Review: Motorola ROKR E8
Screen
Above the FastScroll arc is a 2-inch 4:3 aspect ratio screen, unusual for a phone; most have elongated portrait LCDs. This squarer shape makes an excellent video and camera viewfinder since the aspect ratio more closely matches the shape of the resulting images. However, the screen's too squat for most menus. There's room for no more than five menu items at most, requiring additional scroll downs to get to additional menu choices than you'd get on phones with a longer portrait-oriented screen. The E8's glass top must have an anti-reflective coating because the screen is almost as bright in direct sunlight as it is in room light.
Signal
We tested the E8 on New York City's T-Mobile network. It retained its signal longer and regained signal faster after going into and emerging from a tunnel than the Nokia 5310, but lagged behind in both categories when compared to an inexpensive Nokia 3555. We lost signal on the E8 while in a residential apartment building elevator where other phones barely blinked. We also experienced some blank spaces in mid-conversation, but I didn't experience any dropped calls.
Sound
With Motorola's Crystal Talk technology, conversations were, well, consistently crystal clear with plenty of volume; only the usual network warbles marred the near-landline conversation quality. The E8's speakerphone also provided plenty of clean volume. Our only complaint is the E8 was not always tolerant of cross talk, resulting in an occasional "whaddya say?" when both conversationalists speak simultaneously.
Ringtone volume and vibrate buzz were not as loud or as violent as some phones. Given how loud the speaker delivers voice and music, we were surprised that the ringtones didn't blare like a megaphone. And there's no menu choice for "vibrate/ring" which would do both simultaneously. Instead, you get "vibrate then ring," which produces a slight delay between feel and sound. If the phone's in a bag, it'll vibrate once or twice before I even have a chance to hear it ring, increasing the odds of missing the call. I understand the quiet-then-noisy alert – it gives you a chance to answer or silence the phone before it disturbs everyone around you – but I'd like a simultaneous vibrate/ring choice as well.

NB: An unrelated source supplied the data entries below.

r2SCAN meta-GGA run on CoPd2Ni5 intermetallic (C2/m) finished: calculated bandgap energy = 0.0 eV
PET-MAD-S 1.6 (machine-learned potential) run on TiAgZnIn intermetallic (P4mm), (1 1 0) slab, 6.3 Å thin film finished: γ_surf = 1.2 J m-2
MACE-MPA-0+D3(BJ) (machine-learned potential) run on CaMg2Hg3O6 (calcium magnesium mercury oxide) (C2/m) finished: Hill-averaged shear modulus GH = 26.89 GPa, polycrystalline Young's modulus (Hill) = 73.24 GPa, maximum zone-centre vibrational frequency of the computational cell = 665.1 cm⁻¹, mixing enthalpy with respect to R-3m MgHgO2 and R-3m CaHgO2 = 3.044 meV/atom, isotropic Poisson ratio (VRH) = 0.362, longitudinal sound velocity vl (polycrystalline) = 4.092 km/s
DFT (PBEsol) run on Y2MnNi4P3 (P-4m2), Fe substituting for Mn, 1 in 4 finished: substitution energy E_sub = -0.2 eV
[HSE] Mg5In2Sn2 in C2/m, (001) surface, 6.2 Å film: WF = 3.84 eV
[GGA-PBEsol] Zr2PtSi2Ge, (100) film, about 8 Å thick (on the ordered crystal's own axes), with Ti for the outermost Ge: WF = 4.05 eV
[HISS] hexagonal Ge3RuSr in P63/mmc, no. 194, (11-20) facet, 9.2 Å film: WF = 4.18 eV
[GGA-PBEsol] cubic AsBiPd in P213, no. 198, (001) facet, 6.3 Å film: WF = 4.33 eV
[HSE] orthorhombic CoPTi in Pnma, no. 62, (001) facet, 13.5 Å film: WF = 3.47 eV
[HISS] hexagonal MoN4WZn2 in P-6m2, no. 187, (11-20) facet, 7.2 Å film (remark: doubtful: the run may have ended in a false, metastable or unconverged electronic or spin state): WF = 3.97 eV
[optPBE-vdW] monoclinic AgAu5Pd6 in P2/m, no. 10, (001) facet, 20.6 Å film: WF = 5.48 eV
[r2SCAN+rVV10] Cr8Rh in I4/mmm, (101) surface, 5.4 Å film: WF = 4.25 eV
Simulation summary

DFT-HSE06 gives tetragonal Ba6SbAsCl2Br4 (space group I4/mmm) an excess enthalpy over a mechanical mixture of P4/mmm Ba3AsClBr2 and P4/mmm Ba3SbClBr2 of -1.986 meV per atom.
{"compound": "ferric oxide (Fe2O3)", "space_group": "R-3c, rhombohedral", "system": "(0001) slab, 8.8 Å thick", "method": "PBE", "remark": "doubtful: it includes the strain energy of another functional's geometry", "surface energy σ [J/m²]": 1.10, "experimental value": "Fe2O3 (haematite, R-3c): mean surface energy = 1.357 J/m² (surface free energy in vacuo)"}
{"compound": "ordered AlP0.5As0.5", "space_group": "P3m1, trigonal", "system": "(11-20) slab, 9.9 Å thick", "method": "LDA", "remark": "doubtful: it includes the strain energy of another functional's geometry", "surface energy σ [J/m²]": 0.89}
{"compound": "TiMoN2", "space_group": "P-3m1, trigonal", "system": "(10-10) slab, 7.4 Å thick", "method": "LDA", "remark": "doubtful: it includes the strain energy of another functional's geometry", "surface energy σ [J/m²]": 2.49}
{"compound": "sodium nitrite (NaNO2)", "space_group": "Imm2, orthorhombic", "system": "(1 0 0) slab, 3.5 Å thick", "method": "PET-OMat-S+D3(BJ) (machine-learned potential)", "surface energy σ [J/m²]": 0.29}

Simulation summary

derived from Eliashberg theory (on r²SCAN's linear response, with PBEsol's spin-orbit correction) gives Ti3TaN4 (titanium tantalum nitride) (Pm-3m) (spin-orbit: if heavy) a J_d (clean limit) of 398 MA/cm².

Simulation summary

With r2SCAN+rVV10, we obtain for RuCaLi2Cl8 in #2 a mean Bader basin volume (Li) of 3.7 Å³, a mean Bader basin volume (Ca) of 13.4 Å³, a mean Bader basin volume (Ru) of 12.5 Å³ and a mean Bader basin volume (Cl) of 30.6 Å³. Calculations on CaMnO4B in #62 with r2SCAN+U yield an energy above hull of 0.0 meV/atom and a density of 3.69 g/cm³. Calculations on C12H13N3O4S in P-1 with r2SCAN+rVV10 yield a volume of 9.5 Å³ per atom. With DFT (r2SCAN), we obtain for RhMnAs2 in #26 an elastic constant (C44) of 83.3 GPa, an elastic constant (C55) of 81.8 GPa and an elastic constant (C66) of 44.0 GPa. With DFT (r2SCAN), we obtain for Na2BaCuF8 in P-1 an energy above hull of 17 meV/atom, a cohesive energy of 3.90 eV/atom and a density of 4.26 g/cm³. Calculations on Cu3Pd6Mn in #11 with DFT (r2SCAN) yield a mean Bader basin volume (Mn) of 11.0 Å³, a mean Bader basin volume (Pd) of 15.8 Å³ and a mean Bader basin volume (Cu) of 11.1 Å³. With DFT (r2SCAN), we obtain for ZnMg4Ba in #51 a shear modulus of 15.5 GPa, a Young's modulus of 39.4 GPa, a Poisson ratio of 0.27, a density of 3.05 g/cm³, a hydrostatic bulk modulus of 28.4 GPa and a universal anisotropy index of 1.9. With DFT (r2SCAN), we obtain for Sn3CoY in #107 a formation energy of -0.25 eV per atom.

DFT results

Task: estimate the AM05 result for Ag<sub>4</sub>NaI<sub>5</sub> [#139] (remark: doubtful: it includes the strain energy of another functional's geometry).
Answer: heat of formation -0.38 eV atom⁻¹

Q: What does PET-OMAD-S+D3(BJ) (machine-learned potential) give for Cd<sub>2</sub>Cu<sub>2</sub>Ba<sub>2</sub>S<sub>5</sub> [#12]?
A: The bulk modulus B is 45 GPa.

Task: estimate the DFT (PBEsol) result for Mo6RhCu [Pm-3].
Answer: Hill-averaged Poisson ratio 0.344, speed of sound (longitudinal, polycrystalline) 6.129 km s⁻¹, transverse acoustic velocity v<sub>T</sub> in polycrystalline form 2.989 km s⁻¹ and Debye characteristic temperature from elastic data 408.6 K

Task: estimate the hybrid DFT (HSE06) result for AuGeAs<sub>2</sub> [#12] (at 20 GPa).
Answer: calculated band gap 0.00 eV

Q: What does DFT (r2SCAN) give for SnBaLi<sub>2</sub>O<sub>4</sub> [#121] (remark: without LO-TO splitting)?
A: The top zone-centre optical mode is 640 cm-1.

Task: estimate the DFT (r2SCAN) result for YbNi4Cd [F-43m] (-3% biaxial strain in the (111) plane) (remark: without LO-TO splitting).
Answer: top zone-centre optical mode 339 cm-1

Q: What does r2SCAN0 give for AlInPSb [#25]?
A: The calculated band gap is 1.72 eV.

Task: estimate the PET-OMAD-S (machine-learned potential) result for Ag<sub>2</sub>BeIBr<sub>3</sub> [#8].
Answer: cell volume per atom 29.7 Å³/atom

Task: estimate the hybrid DFT (HSE06) result for ordered HgAs<sub>1.5</sub>P<sub>0.5</sub> [#7].
Answer: cell volume per atom 26.4 Å³/atom

Task: estimate the HISS result for ZnCu<sub>2</sub>Br<sub>4</sub> [#111].
Answer: Debye characteristic temperature from elastic data 173.2 K

Task: estimate the DFT (PBEsol) result for Ge<sub>3</sub>C [#160] (remark: without LO-TO splitting).
Answer: top zone-centre optical mode 617 cm-1

Task: estimate the optPBE-vdW result for TaPd2 [Immm] (+3.6% biaxial strain in the (001) plane, other dimensions held).
Answer: frequency of the lowest Γ-point optical mode (negative values denote imaginary frequencies) 90.62 cm-1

Computed values

## CoPbF4 [C2/m]
optPBE-vdW results
largest spin moment on one atom: 2.673 μB

## Co2PdCu2 [C2/m], spins up-up-down
PBEsol results
largest spin moment on one atom: 1.511 μB
density of states within about 0.4 eV of the Fermi level: 1.180 states/eV per atom
spin polarisation near the Fermi level: -9.73 %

Simulation summary

Task: estimate the LDA (VWN) result for the (10-11) surface plane of Cu3Ge (space group P63/mmc) (12.2 Å thick film) (remark: doubtful: it includes the strain energy of another functional's geometry).
Answer: surface formation energy 1.55 J m-2

Q: What does DFT-r2SCAN give for BaRu2BP (space group I4mm)?
A: The ΔEf is -0.74 eV/atom.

Computed values

CrPt [P4/mmm], neutral Cr_Pt, 32-atom supercell by PBEsol+DMFT (remark: not the ground state) -> largest persistent d-electron local moment in the paramagnet 1.611 Bohr magnetons, largest instantaneous d-shell magnetic moment 2.608 Bohr magnetons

DFT results

Ta₃Ga₃B (No. 44); r2SCAN meta-GGA (remark: doubtful: the cell and its end members may not have kept one structure); energy relative to the composition-weighted average of Ta₃B₄ and Ta₃Ga₄ in their Immm forms 161.7 meV per atom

Task: estimate the r2SCAN meta-GGA result for YNi₃Si₃ (I4/mmm).
Answer: interband ε2 (0.5 eV) 38, interband ε2 (0.75 eV) 24, interband ε2 (1 eV) 26, interband ε2 (1.25 eV) 16, interband ε2 (1.5 eV) 11 and interband ε2 (2 eV) 12

Task: estimate the r2SCAN meta-GGA result for CaRh₃B₂ (P6/mmm) (remark: metallic, and in good metals electrons carry most of the heat).
Answer: electronic thermal conductivity by Wiedemann Franz at 300 K 78 W/(m K), bulk over shear modulus 1.85, longitudinal sound speed 6.72 km/s, transverse sound speed 3.77 km/s, mean sound speed 4.19 km/s, Debye temperature 531 K and minimum lattice thermal conductivity 1.4 W/(m K)

Q: What does r2SCAN meta-GGA give for CuPd5Se8 (F-43m)?
A: The states at the Fermi level is 0.50 per eV per atom.

Q: What does r2SCAN+rVV10 give for C22H18Cr2HgO10 (P-1)?
A: The theoretical band gap is 2.67 eV.

Task: estimate the r2SCAN meta-GGA result for Ba3Cu4Zn2 (C2/m).
Answer: width of hyperbolic range 0.00 eV and mean interband ε2 from 800 to 2500 nm 38

Task: estimate the HSE06 hybrid DFT result for SrHgGeSe₄ (Ama2).
Answer: theoretical least direct gap 1.98 eV, theoretical band gap with spin-orbit coupling 1.94 eV and theoretical least direct gap with spin-orbit coupling 1.94 eV
Experiment gives it a band gap of 2.42 eV (powder).

Task: estimate the r2SCAN meta-GGA result for Co₂CrAl (P4/mmm).
Answer: mean spins with what they induce (Co) 0.85 μB and mean spins with what they induce (Cr) 1.45 μB

Q: What does r2SCAN meta-GGA give for Sr₄Zr₄O₁₁ (Pm)?
A: The mean Bader basin volume (Sr) is 17.0 Å³, the mean Bader basin volume (Zr) is 12.9 Å³ and the mean Bader basin volume (O) is 14.5 Å³.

Oddly, sound quality at both ends of calls was better through the phone than through the included earphones. The only advantage to using the earphones was to block out ambient noise while chatting. A higher class of phone earphones made a huge difference.
Battery
In our informal battery tests, the E8 pulled between 5:30 and 5:35 hours of continual talk time, a little less than the rated 6 hours, and 11:30-to-12-hours of music play on a single charge with the cell radio on, another half-hour to an hour in airplane mode. You get several "low battery" buzz alerts before the phone shuts down permanently. Keeping the phone in the "locked" position turns off the display and adds substantially to the battery life. The airplane mode setting is inconveniently buried in the Phone Settings menu, but you can assign a navigation array toggle position for it if you are a frequent flyer.